Meaker edged Kelli Tikker of Lakeside by .05 seconds for
third in the 400 and anchored the 4x100 team to a fourth
place finish at 50.95, just .14 behind third place Steilacoom.
King’s anchor, Kimi Mayhle, nicked Meaker at the
wire by half a second to steal third place in the 4x200
relay, and the girls got fifth in the 4x400.
Talented sophomore Lacey Montgomery got a sixth in the
300 hurdles with a respectable 48.26, less than three seconds
off the winning time, a comparatively slow 45.29.
Senior pole vaulter Erin Lippie, who’s jumped high
enough to win it all, failed to clear the opening height
of 8-6 at the district meet in Edmonds.
The hard-working senior thus finishes her second promising
season much earlier than she wanted to and once again watched
first place won at a height (10-6) she’s cleared
herself more than once.
Fisher salvaged some Borderite pride in the event with
a 9-6 vault that was good enough for eighth place.
Both Fisher and Lippie tore their knees up last year and
are still working their way back after having set records
in pole vault, in Lippie’s case, and in the long
jump for Fisher, who set a school record as a sophomore
before her injury.
No one would have blamed either of these girls if they
would have walked away from further competition.
But despite injuries they both spent this year showing
what it takes to come back from possibly career-ending
trauma.
For the boys, the ever-smiling sophomore middle distance
runner Douglas Ramirez found his state tournament competition
came with a lot of tape, in this case around his knees.
He likes to run in second or third and then sprint for
the finish, which means that the pain that comes with the
distance, twice around a 400-meter (the old quarter mile)
track, builds with each step, especially in the second
lap.
His finishing kick this time got him a respectable 2:01:11,
leaving him just .04 seconds behind third place finisher
James Ervin of Lakewood.
Promising senior sprinter Jason Vasquez failed to qualify
in both the 100 and 200 by the narrowest of margins. Vasquez
finished tenth in the 100 at a slow, for him, 12.06.
He was just 11 seconds out of eighth, the final qualifying
spot in the preliminary heats.
In the 200 he finished ninth, just .02 (that’s two
hundredths of a second) behind Hockinson’s Colton
Dunn.
Bukowski strikes fifth place
Blaine’s undefeated girl’s golf team ran
smack into the many trees of Spokane’s 90-year-old
Downriver Golf Course last week.
The links nestle down in the Spokane River Valley near
Spokane Falls Community College and the 10,000-acre Riverside
State Park.

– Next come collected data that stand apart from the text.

Calculated properties

At the HSE06 hybrid DFT level, SbAsP$_6$ (R3) shows a crystallographic density D$_x$ of 3.682 g/cm³, an average nearest-neighbor distance of 2.279 Å, a cell parameter a of 8.147 Å, a lattice constant c of 9.004 Å, an average distance from As to its 3 nearest neighbors of 2.377 Å and an average distance from Sb to its 3 nearest neighbors of 2.575 Å.
According to r2SCAN meta-GGA, ZrSiGe (Pm) has a crystallographic density D$_x$ of 6.074 g/cm³, an average nearest-neighbor distance of 2.622 Å, an average distance from Si to its 8 nearest neighbors of 2.755 Å and an average distance from Ge to its 8 nearest neighbors of 2.754 Å.
According to DFT (PBEsol), Li2HgSnS3Te (Cm) has a crystallographic density D$_x$ of 4.745 g/cm³, an average nearest-neighbor distance of 2.463 Å, a cell parameter a of 8.346 Å, a unit cell dimension b of 8.111 Å, a lattice constant c of 7.075 Å and a ∠(a, c) of the conventional cell of 125.5 deg.
According to r2SCAN meta-GGA, NbMoAl$_2$ (P4mm) has a crystallographic density D$_x$ of 6.212 g/cm³, an average nearest-neighbor distance of 2.722 Å, an average distance from Mo to its 14 nearest neighbors of 2.937 Å and an average distance from Nb to its 14 nearest neighbors of 2.958 Å.
At the r2SCAN meta-GGA level, CaLa$_2$RhS$_5$O (P1) shows a crystallographic density D$_x$ of 4.705 g/cm³, an average nearest-neighbor distance of 2.319 Å, a cell parameter a of 5.758 Å, a unit cell dimension b of 6.635 Å, a lattice constant c of 6.647 Å and an average nearest-neighbor distance for oxygen atoms of 2.127 Å.
According to r2SCAN meta-GGA, MgScRuIrZn2 (P1) has a crystallographic density D$_x$ of 8.947 g/cm³, an average nearest-neighbor distance of 2.654 Å, a cell parameter a of 5.385 Å, a unit cell dimension b of 5.385 Å, a lattice constant c of 6.811 Å and an average distance from Mg to its 12 nearest neighbors of 2.820 Å.
According to r2SCAN meta-GGA, Ag$_2$Au$_7$Cu (Pm) has a crystallographic density D$_x$ of 16.27 g/cm³, an average nearest-neighbor distance of 2.776 Å, a cell parameter a of 7.118 Å, a unit cell dimension b of 2.909 Å, a lattice constant c of 8.373 Å and a ∠(a, c) of the conventional cell of 102.5 deg.
At the r2SCAN meta-GGA level, PdNiSi2 (P21/m) shows a crystallographic density D$_x$ of 6.864 g/cm³, an average nearest-neighbor distance of 2.329 Å, a cell parameter a of 5.367 Å, a unit cell dimension b of 3.403 Å, a lattice constant c of 5.863 Å and a ∠(a, c) of the conventional cell of 90.43 deg.
At the r2SCAN meta-GGA level, Sr$_4$Rh$_2$Au$_2$CN (I4/mmm) shows a crystallographic density D$_x$ of 7.244 g/cm³, an average nearest-neighbor distance of 2.480 Å, a cell parameter a of 7.644 Å, a lattice constant c of 7.660 Å, an average distance from N to its 2 nearest neighbors of 1.976 Å and an average distance from C to its 2 nearest neighbors of 1.854 Å.
At the r2SCAN meta-GGA level, TlHgInBr$_6$ (P312) shows a crystallographic density D$_x$ of 5.218 g/cm³, an average nearest-neighbor distance of 2.785 Å, a cell parameter a of 7.138 Å and an average distance from Br to its 2 nearest neighbors of 2.767 Å.
At the DFT (PBEsol) level, Ba$_2$LiAgHfS$_5$ (P$\bar{1}$) shows a crystallographic density D$_x$ of 5.260 g/cm³, an average nearest-neighbor distance of 2.548 Å, a cell parameter a of 7.054 Å, a unit cell dimension b of 7.924 Å, a lattice constant c of 9.041 Å and an average distance from Li to its 4 nearest neighbors of 2.374 Å.
According to r2SCAN meta-GGA, AgVO3 (Im-3) has a crystallographic density D$_x$ of 6.623 g/cm³, an average nearest-neighbor distance of 1.993 Å, a cell parameter a of 7.458 Å and an average distance from Ag to its 4 nearest neighbors of 2.363 Å. In experiments on AgVO3 (orthorhombic), the density is 5200 kg/m³.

The holes are narrow, and at times it must
have seemed to the Blaine golfers that most of the trees
in the Lilac City had been planted right there, lined up
alongside the old fairways like a picket fence.
On this course, as in life, one must stick to the straight
and narrow to succeed.
The course also has a reputation for being short, but not
according to Blaine ace Tegan Bukowski.
The competitive senior, who leaves for the Air Force Academy
within the month, said “people say that but it’s
not that short, a par 73. But the trees. It’s like
they just eat your ball.”
If Bukowski gets her own F-16 at the academy, she could
return and make a few more stumps.
Three of the four girls representing Blaine’s undefeated
girls team soared over 100 on the first day, monster scores
compared to their very successful league season.
They missed the first-day cut (as did the only member of
the boy’s team to go to state, John Dudley), and
Bukowski just made it at 90, four strokes ahead of the
magic number of 94.
On the second day, according to team mate Hanna Hillard,
the rest of the girls followed Bukowski like a gallery.
The course is tailored to shotmakers, people who can hit
it straight more than long, so scores were elevated. The
cut-of this year was 15 strokes better than last year.
Bukowski said she’d rather not talk about the first
day. On the second day, however, her competitive instincts
and skill produced par golf on six holes and birds on three
others as to the cheers of her fans she charged from back
in the pack to a respectable fifth place finish.